**Source passage**
>>>
(Originally written March 2012)
Still doing the math intervention twice a week. There are always some stragglers who don't show up on Monday, so this week she had me teach them on Tuesday to try to get caught up. This worked out well--since I'd sat through the class on Monday I knew what to teach and how to teach it. Experienced teachers can sometimes "wing it" through new material, leveraging their overall knowledge of teaching techniques to come up with something decent with no real preparation. I don't have that, but I am able to do the opposite--if I have something like a script to follow I can follow it, and that's pretty much what I did.
We are covering percentages. The basic idea is that every percentage computation is of this form:
percentage/100 = portion/total
This breaks down into two broad categories: overall proportion, and change proportion. The overall proportion is easier, you tell the students to set this up first thing, and look for the "is number", the "of number", and the "percent number". So, they normally write something like this:
x % 15 is
----------- = ---
100 60 of
It really helps to have them write out the "%", "is", and "of", which helps them keep track of what they are doing, retracing their steps if necessary.
Normally a word problem will give you two out of the three: you set a variable for the third value, do a cross multiplication, then divide out to make the "letter a loner". They can learn to do this mechanically with repeated drills, you need to keep after them to write out their steps. If a student doesn't understand something about a math problem, 90+% of the time they can figure out what went wrong if they simply write out all the intermediate steps.
The change proportion ones are trickier to do, and much trickier to teach. The first step is normally to write out the problem template similarly:
percent change
-------- = -------------
100 original amount
But there are usually two major steps you have to do: compute the change amount, and compute the change percentage. Sometimes you have to do one first, sometimes the other first. I didn't state that explicitly, perhaps I should have.
One thing I do do that the other teachers don't, as much, is the Socratic method: when introducing a new concept, I ask a question and then pick out a student to answer it. This helps keep them subject-focused.
<<<
Answer these from the text about teaching percentages, in one or two sentences for each letter.
(a) How often does the writer do the math intervention?
(b) Which three numbers are students told to look for in an overall proportion problem?
(c) What does the writer do when introducing a new concept?

**Supplied information**
>>>
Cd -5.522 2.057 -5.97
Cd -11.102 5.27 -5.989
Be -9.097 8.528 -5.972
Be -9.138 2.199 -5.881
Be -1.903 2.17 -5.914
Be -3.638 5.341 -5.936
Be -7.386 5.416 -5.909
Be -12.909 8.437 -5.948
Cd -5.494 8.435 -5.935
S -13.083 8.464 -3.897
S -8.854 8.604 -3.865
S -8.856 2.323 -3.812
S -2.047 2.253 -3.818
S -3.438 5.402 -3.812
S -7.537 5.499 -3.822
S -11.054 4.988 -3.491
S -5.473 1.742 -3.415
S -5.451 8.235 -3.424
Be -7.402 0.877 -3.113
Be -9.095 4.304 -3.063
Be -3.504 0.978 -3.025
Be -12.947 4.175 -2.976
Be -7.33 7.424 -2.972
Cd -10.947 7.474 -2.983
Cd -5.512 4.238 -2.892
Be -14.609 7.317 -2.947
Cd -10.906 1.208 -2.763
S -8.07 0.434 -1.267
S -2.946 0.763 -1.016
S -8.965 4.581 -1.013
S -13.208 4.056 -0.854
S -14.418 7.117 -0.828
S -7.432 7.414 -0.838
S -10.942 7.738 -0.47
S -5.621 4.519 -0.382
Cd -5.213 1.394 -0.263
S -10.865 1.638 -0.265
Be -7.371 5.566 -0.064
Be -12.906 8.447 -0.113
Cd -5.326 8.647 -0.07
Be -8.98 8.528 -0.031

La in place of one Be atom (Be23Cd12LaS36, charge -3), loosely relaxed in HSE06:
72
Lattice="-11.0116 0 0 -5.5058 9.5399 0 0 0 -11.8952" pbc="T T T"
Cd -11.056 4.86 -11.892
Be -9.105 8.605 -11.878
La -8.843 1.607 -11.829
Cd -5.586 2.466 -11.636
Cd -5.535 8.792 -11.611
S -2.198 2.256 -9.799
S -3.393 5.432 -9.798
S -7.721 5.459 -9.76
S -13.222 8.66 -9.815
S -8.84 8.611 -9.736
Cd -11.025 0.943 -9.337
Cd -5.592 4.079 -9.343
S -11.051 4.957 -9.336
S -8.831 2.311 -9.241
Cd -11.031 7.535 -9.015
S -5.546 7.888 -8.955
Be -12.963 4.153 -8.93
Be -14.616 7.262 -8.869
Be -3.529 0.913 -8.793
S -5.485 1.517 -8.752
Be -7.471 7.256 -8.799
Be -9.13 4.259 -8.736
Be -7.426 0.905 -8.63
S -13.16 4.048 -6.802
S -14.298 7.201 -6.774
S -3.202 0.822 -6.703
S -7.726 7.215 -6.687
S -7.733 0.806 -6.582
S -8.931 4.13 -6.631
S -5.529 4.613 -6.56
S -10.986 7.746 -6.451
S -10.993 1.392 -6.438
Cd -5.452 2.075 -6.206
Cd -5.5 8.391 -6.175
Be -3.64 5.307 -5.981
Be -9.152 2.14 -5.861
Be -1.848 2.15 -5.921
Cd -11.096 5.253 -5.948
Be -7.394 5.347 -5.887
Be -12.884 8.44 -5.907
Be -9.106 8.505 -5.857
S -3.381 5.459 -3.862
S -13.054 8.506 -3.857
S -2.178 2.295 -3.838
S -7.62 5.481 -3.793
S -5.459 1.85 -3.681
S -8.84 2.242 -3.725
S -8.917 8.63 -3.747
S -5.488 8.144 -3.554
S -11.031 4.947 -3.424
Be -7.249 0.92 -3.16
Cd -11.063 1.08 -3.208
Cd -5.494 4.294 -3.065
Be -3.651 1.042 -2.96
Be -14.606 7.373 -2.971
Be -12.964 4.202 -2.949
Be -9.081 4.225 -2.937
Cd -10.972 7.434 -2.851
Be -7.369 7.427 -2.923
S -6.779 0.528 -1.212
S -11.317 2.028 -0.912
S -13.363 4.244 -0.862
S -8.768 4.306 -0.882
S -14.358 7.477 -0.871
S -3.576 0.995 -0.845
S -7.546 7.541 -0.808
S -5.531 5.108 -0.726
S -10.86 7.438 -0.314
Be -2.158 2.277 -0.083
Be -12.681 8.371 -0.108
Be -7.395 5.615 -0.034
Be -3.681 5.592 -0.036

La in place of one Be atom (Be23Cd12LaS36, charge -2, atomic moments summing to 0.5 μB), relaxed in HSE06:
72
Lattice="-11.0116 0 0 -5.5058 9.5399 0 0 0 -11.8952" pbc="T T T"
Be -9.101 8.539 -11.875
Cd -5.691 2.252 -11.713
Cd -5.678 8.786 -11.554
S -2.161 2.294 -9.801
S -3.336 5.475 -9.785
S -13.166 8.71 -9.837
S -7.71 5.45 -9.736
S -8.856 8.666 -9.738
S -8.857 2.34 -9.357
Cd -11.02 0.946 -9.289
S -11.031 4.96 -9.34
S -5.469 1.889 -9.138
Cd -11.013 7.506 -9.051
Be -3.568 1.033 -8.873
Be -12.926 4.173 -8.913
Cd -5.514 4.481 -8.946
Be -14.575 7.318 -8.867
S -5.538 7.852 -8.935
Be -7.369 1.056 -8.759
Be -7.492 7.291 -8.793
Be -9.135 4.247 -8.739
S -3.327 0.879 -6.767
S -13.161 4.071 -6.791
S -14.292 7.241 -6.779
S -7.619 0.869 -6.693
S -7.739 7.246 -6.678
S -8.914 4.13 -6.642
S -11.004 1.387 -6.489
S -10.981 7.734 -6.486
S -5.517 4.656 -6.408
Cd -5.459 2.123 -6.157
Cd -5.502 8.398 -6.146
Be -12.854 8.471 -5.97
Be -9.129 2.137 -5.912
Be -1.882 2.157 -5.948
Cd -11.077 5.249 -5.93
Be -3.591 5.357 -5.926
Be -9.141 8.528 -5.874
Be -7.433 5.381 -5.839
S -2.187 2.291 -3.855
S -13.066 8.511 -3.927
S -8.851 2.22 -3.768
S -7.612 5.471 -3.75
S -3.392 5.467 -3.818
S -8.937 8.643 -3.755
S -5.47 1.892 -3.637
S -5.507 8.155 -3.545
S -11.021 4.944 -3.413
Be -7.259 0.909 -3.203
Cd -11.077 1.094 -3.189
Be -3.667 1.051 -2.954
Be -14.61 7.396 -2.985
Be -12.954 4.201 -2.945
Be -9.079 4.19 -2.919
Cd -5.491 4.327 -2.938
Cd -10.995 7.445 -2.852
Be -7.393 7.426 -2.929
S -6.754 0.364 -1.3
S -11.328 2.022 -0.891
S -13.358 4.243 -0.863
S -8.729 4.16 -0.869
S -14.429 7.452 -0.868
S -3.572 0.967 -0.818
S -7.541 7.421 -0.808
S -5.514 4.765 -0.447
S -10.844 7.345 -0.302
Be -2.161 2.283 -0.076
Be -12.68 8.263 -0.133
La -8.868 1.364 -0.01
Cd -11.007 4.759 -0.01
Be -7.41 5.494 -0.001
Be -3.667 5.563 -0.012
<<<
**Task solution**
(a) The writer does the math intervention twice a week.
(b) Students are told to look for the "is number", the "of number", and the "percent number".
(c) The writer uses the Socratic method, asking a question and then picking out a student to answer it.